For machine learning to be effective and analysis to be comprehensive, enterprises must utilize data from the greatest possible variety of sources. A machine learning algorithm is only as good as the data used to train it. Although there is an abundance of enterprise data, much of it is still not easy to find or use. This type of data is called dark data. Enterprises are struggling to throw light on this dark data and make use of it.

Data integration systems have risen to this challenge, resulting in an emergence of several data catalogues and data lake management products. These products aspire to be the "Google for enterprise data" and offer a simple search-based interface to find and explore all the data in an enterprise while honoring existing access control mechanisms.

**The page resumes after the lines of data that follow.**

Computed values

Al5As2Sb3 (R3m, #160) was studied in SOGGA (remark: doubtful: it includes the strain energy of another functional's geometry), where its enthalpy of formation equals -0.1 eV/atom.
CuCoNiS4 (Imma, #74) was studied in TM, where its electronic density of states near the Fermi level (within about 0.4 eV) equals 0.400 states/eV per atom.
Within LDA, substitutional Br on the Te site in a sheet of ZrTe (1 in 18) is found to have a calculated energy gap between occupied and unoccupied states of 0.000 eV.
the Pt2Au (100) surface (I4/mmm, #139) (4.2 Å film) was studied in HSE06 (remark: doubtful: it includes the strain energy of another functional's geometry), where its surface energy σ equals 1.7 J m⁻².
Within HSE06, MgZrSn (P4/nmm, #129) (remark: doubtful: it includes the strain energy of another functional's geometry) is found to have an enthalpy of formation of -0.4 eV/atom.
the HgZnS2 (010) surface (Cm, #8) (7.9 Å film) was studied in PBEsol, where its CBM depth below vacuum equals 4.5 eV.
Within PBEsol, substitutional Ta on the Ti site in CaTiF6 (R-3, #148) (1 in 4) (remark: doubtful) is found to have a cell spin magnetic moment of 1 Bohr magnetons.
Within HSE06, Nb substituting for Ta (next to 3 Mo and 11 Ta) in Ta6Mo (R-3m) (1 in 24) is found to have a ΔE_sub of 0.1 eV.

{"formula": "CdMg3Te4", "sg": "Pmm2", "xc": "r²SCAN", "ρ [g cm⁻³]": 4.230, "mean nearest-neighbour distance [angstrom]": 2.803, "lattice parameter a [angstrom]": 4.592, "unit-cell parameter b [angstrom]": 9.174, "unit cell dimension c [angstrom]": 6.483, "average of the 4 shortest interatomic distances from the Mg site [angstrom]": 2.799}
{"formula": "In₂Se", "sg": "#63", "xc": "r²SCAN", "ρ [g cm⁻³]": 6.372, "mean nearest-neighbour distance [angstrom]": 2.885, "lattice parameter a [angstrom]": 4.116, "unit-cell parameter b [angstrom]": 12.82, "unit cell dimension c [angstrom]": 6.095, "average of the 6 shortest interatomic distances from the Se site [angstrom]": 2.945, "measured": "In2Se (phase not stated): density = 6.17 g/cm³"}
{"formula": "Fe₆CoNi₂Si₃", "sg": "#44", "xc": "r²SCAN", "ρ [g cm⁻³]": 7.462, "mean nearest-neighbour distance [angstrom]": 2.412, "lattice parameter a [angstrom]": 3.968, "unit-cell parameter b [angstrom]": 11.90, "unit cell dimension c [angstrom]": 5.615, "average bond length from Co to its 8 closest atoms [angstrom]": 2.408}
{"formula": "Mo₃Pb", "sg": "#223", "xc": "r²SCAN", "ρ [g cm⁻³]": 12.03, "mean nearest-neighbour distance [angstrom]": 2.652, "lattice parameter a [angstrom]": 5.151, "average of the 12 shortest interatomic distances from the Pb site [angstrom]": 2.880}
{"formula": "ZrTi₂AlB", "sg": "#123", "xc": "r²SCAN", "ρ [g cm⁻³]": 4.429, "mean nearest-neighbour distance [angstrom]": 2.354, "lattice parameter a [angstrom]": 4.302, "unit cell dimension c [angstrom]": 4.553, "average of the 2 shortest interatomic distances from the Zr site [angstrom]": 2.277}
{"formula": "Sc₄AgZn", "sg": "#123", "xc": "r²SCAN", "ρ [g cm⁻³]": 4.565, "mean nearest-neighbour distance [angstrom]": 2.913, "lattice parameter a [angstrom]": 3.297, "unit cell dimension c [angstrom]": 11.81, "average of the 12 shortest interatomic distances from the Sc site [angstrom]": 3.189}
{"formula": "Hg₄BeSe₂Te₃", "sg": "#44", "xc": "r²SCAN", "ρ [g cm⁻³]": 7.438, "mean nearest-neighbour distance [angstrom]": 2.663, "lattice parameter a [angstrom]": 4.348, "unit-cell parameter b [angstrom]": 4.381, "unit cell dimension c [angstrom]": 31.69, "average of the 4 shortest interatomic distances from the Be site [angstrom]": 2.464}
{"formula": "ScPtCuZn", "sg": "#216", "xc": "r²SCAN", "ρ [g cm⁻³]": 10.03, "mean nearest-neighbour distance [angstrom]": 2.707, "lattice parameter a [angstrom]": 6.252, "average of the 12 shortest interatomic distances from the Cu site [angstrom]": 2.847}
{"formula": "BaAu₂P₄", "sg": "#139", "xc": "r²SCAN", "ρ [g cm⁻³]": 7.152, "mean nearest-neighbour distance [angstrom]": 2.501, "lattice parameter a [angstrom]": 6.487, "unit cell dimension c [angstrom]": 7.229, "average of the 4 shortest interatomic distances from the Au site [angstrom]": 2.455}
{"formula": "Ba₃MgO", "sg": "#221", "case": "+1% biaxial strain in the (001) plane", "xc": "r²SCAN", "ρ [g cm⁻³]": 4.264, "mean nearest-neighbour distance [angstrom]": 3.023, "smallest first-neighbour distance of barium [angstrom]": 2.759, "maximum distance from Ba to its first-shell neighbors [angstrom]": 2.825, "lattice strain Δd/d0 of the (001) planes [%]": -1.355}
{"formula": "Zr2IClBr4", "sg": "Pm", "xc": "r2SCAN+D3(BJ)", "ρ [g cm⁻³]": 4.268, "mean nearest-neighbour distance [angstrom]": 2.674, "lattice parameter a [angstrom]": 6.769, "unit-cell parameter b [angstrom]": 6.274, "unit cell dimension c [angstrom]": 6.870, "conventional-cell β [degrees]": 117.6}
{"formula": "Ba₂ZnO₂Br₂", "sg": "#12", "xc": "HSE06", "ρ [g cm⁻³]": 4.986, "mean nearest-neighbour distance [angstrom]": 2.456, "lattice parameter a [angstrom]": 11.84, "unit-cell parameter b [angstrom]": 4.253, "unit cell dimension c [angstrom]": 8.243, "conventional-cell β [degrees]": 121.4}
{"formula": "VMoN", "sg": "#157", "xc": "r²SCAN", "ρ [g cm⁻³]": 7.890, "mean nearest-neighbour distance [angstrom]": 2.008, "lattice parameter a [angstrom]": 5.022, "unit cell dimension c [angstrom]": 4.651, "average of the 3 shortest interatomic distances from the V site [angstrom]": 1.984}
{"formula": "KGaGeSeS₃", "sg": "#1", "xc": "r²SCAN", "ρ [g cm⁻³]": 3.142, "mean nearest-neighbour distance [angstrom]": 2.382, "lattice parameter a [angstrom]": 6.255, "unit-cell parameter b [angstrom]": 6.319, "unit cell dimension c [angstrom]": 6.350, "average bond length from S to its 2 closest atoms [angstrom]": 2.265}
{"formula": "YIr₂Zn", "sg": "#160", "xc": "PBEsol", "ρ [g cm⁻³]": 12.05, "mean nearest-neighbour distance [angstrom]": 2.622, "lattice parameter a [angstrom]": 4.349, "unit cell dimension c [angstrom]": 13.59, "average of the 6 shortest interatomic distances from the Ir site [angstrom]": 2.630}
{"formula": "Be₂Zn₃Se₃Te₂", "sg": "#160", "xc": "HSE06", "ρ [g cm⁻³]": 5.124, "mean nearest-neighbour distance [angstrom]": 2.396, "lattice parameter a [angstrom]": 4.011, "unit cell dimension c [angstrom]": 49.27, "average of the 4 shortest interatomic distances from the Be site [angstrom]": 2.399}
{"formula": "W₃VC₂N₂", "sg": "#166", "xc": "r²SCAN", "ρ [g cm⁻³]": 13.70, "mean nearest-neighbour distance [angstrom]": 2.127, "lattice parameter a [angstrom]": 3.036, "unit cell dimension c [angstrom]": 29.80, "average of the 6 shortest interatomic distances from the W site [angstrom]": 2.170}
{"formula": "Ta₄Ge₃P", "sg": "#5", "xc": "r²SCAN", "ρ [g cm⁻³]": 11.72, "mean nearest-neighbour distance [angstrom]": 2.561, "lattice parameter a [angstrom]": 4.852, "unit-cell parameter b [angstrom]": 11.71, "unit cell dimension c [angstrom]": 4.850, "conventional-cell β [degrees]": 90.21}
{"formula": "CsRb₂I₃", "sg": "#164", "xc": "HSE06", "ρ [g cm⁻³]": 3.496, "mean nearest-neighbour distance [angstrom]": 3.762, "lattice parameter a [angstrom]": 5.348, "unit cell dimension c [angstrom]": 13.13, "average of the 6 shortest interatomic distances from the Rb site [angstrom]": 3.740}
{"formula": "Ba₃Tl₂O₆", "sg": "#139", "xc": "r²SCAN", "ρ [g cm⁻³]": 7.503, "mean nearest-neighbour distance [angstrom]": 2.300, "lattice parameter a [angstrom]": 4.343, "unit cell dimension c [angstrom]": 21.51, "average of the 5 shortest interatomic distances from the Tl site [angstrom]": 2.199}
{"formula": "Al₅NAs₂PSb", "sg": "#8", "xc": "r²SCAN", "ρ [g cm⁻³]": 3.689, "mean nearest-neighbour distance [angstrom]": 2.238, "lattice parameter a [angstrom]": 20.24, "unit-cell parameter b [angstrom]": 3.857, "unit cell dimension c [angstrom]": 5.399, "conventional-cell β [degrees]": 105.3}
{"formula": "MnRhF₆", "sg": "#148", "xc": "PBEsol", "remark": "not the ground state", "ρ [g cm⁻³]": 4.642, "mean nearest-neighbour distance [angstrom]": 1.922, "lattice parameter a [angstrom]": 4.999, "unit cell dimension c [angstrom]": 13.48, "average of the 6 shortest interatomic distances from the Mn site [angstrom]": 1.915}
{"formula": "YTi₂InC", "sg": "#123", "xc": "r²SCAN", "ρ [g cm⁻³]": 5.785, "mean nearest-neighbour distance [angstrom]": 2.387, "lattice parameter a [angstrom]": 4.326, "unit cell dimension c [angstrom]": 4.777, "average of the 2 shortest interatomic distances from the Y site [angstrom]": 2.389}
{"formula": "BeCd2ZnSe4", "sg": "R3m", "xc": "r²SCAN", "ρ [g cm⁻³]": 5.261, "mean nearest-neighbour distance [angstrom]": 2.445, "lattice parameter a [angstrom]": 4.063, "unit cell dimension c [angstrom]": 40.73, "mean radius of the first coordination shell around the selenium site [angstrom]": 2.495}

First-principles data

According to rev-vdW-DF2//PBE0-D3(BJ), the gas-phase reaction Cu(hfac)2 → Cu(hfac)(CF3) + CF3C(O)CHCO (hfac: hexafluoroacetylacetonate) (remark: the same calculation in ωB97M-V missed its lab check on main-group barriers; the saddle lies below the separated products; a bond opens before this saddle, over an unknown barrier) has an activation enthalpy at 298 K (one step) of 199.7 kJ/mol.

At the PBE0-D3(BJ)//ωB97X-D3(BJ) level, the gas-phase oxygen transfer RhCl3 + N2O → RhOCl3 + N2 (remark: the same calculation in ωB97M-V missed its lab check on activation energies; a ground state's spin is unsure) shows a Δ‡H at 298 K (singlet PES, referenced to separated reactants) of 108.5 kJ/mol.

At the PBE0-D3(BJ)//ωB97X-D3(BJ) level, the metathesis reaction NiCl2 + Si2H6 → NiHCl + SiH3SiH2Cl in the gas phase (remark: not checked against measurements; the saddle lies below the separated products) shows an activation enthalpy at 298 K relative to the separated reactants on the triplet surface of 23.6 kJ/mol.

According to ωB97M-V//ωB97X-D3(BJ), gas-phase abstraction from Zn(C2H5)2 by atomic hydrogen to form Zn(CH3CH)(C2H5) and H2 (remark: this method missed its lab check on activation energies) has a Δ‡H at 298 K (doublet PES, referenced to separated reactants) of 20.7 kJ/mol.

Data integration systems are increasingly looking to use machine learning-based approaches for finding and highlighting the islands of useful data in the vast ocean of dark data (and thus improve analytics). Metadata is gaining a stronger emphasis and is being captured explicitly or inferred with help of machine learning. Some examples are the use of machine learning in the inference of schema, data distribution, and common value patterns.

Machine learning algorithms are employed on metadata, social context, and operational characteristics to identify accurate, clean, and relevant data for various analytics exercises. For example, in the context of data catalogues, clustering algorithms can be used to group similar data sets, and then collaborative filtering algorithms can be used to recommend the more useful ones among them in each context.

Similarly, in the context of data protection, classification algorithms can be used to automatically detect sensitive data and protect them using an appropriate scheme in a policy driven manner. These are only a couple of examples of how data integration systems are applying machine learning to improve analytics. Every dimension of data management is evolving to make space for applying machine learning to improve the whole process.

Machine learning and data integration making each other more effective is a true example of a symbiotic system. This is just the beginning of what promises to be an exciting journey.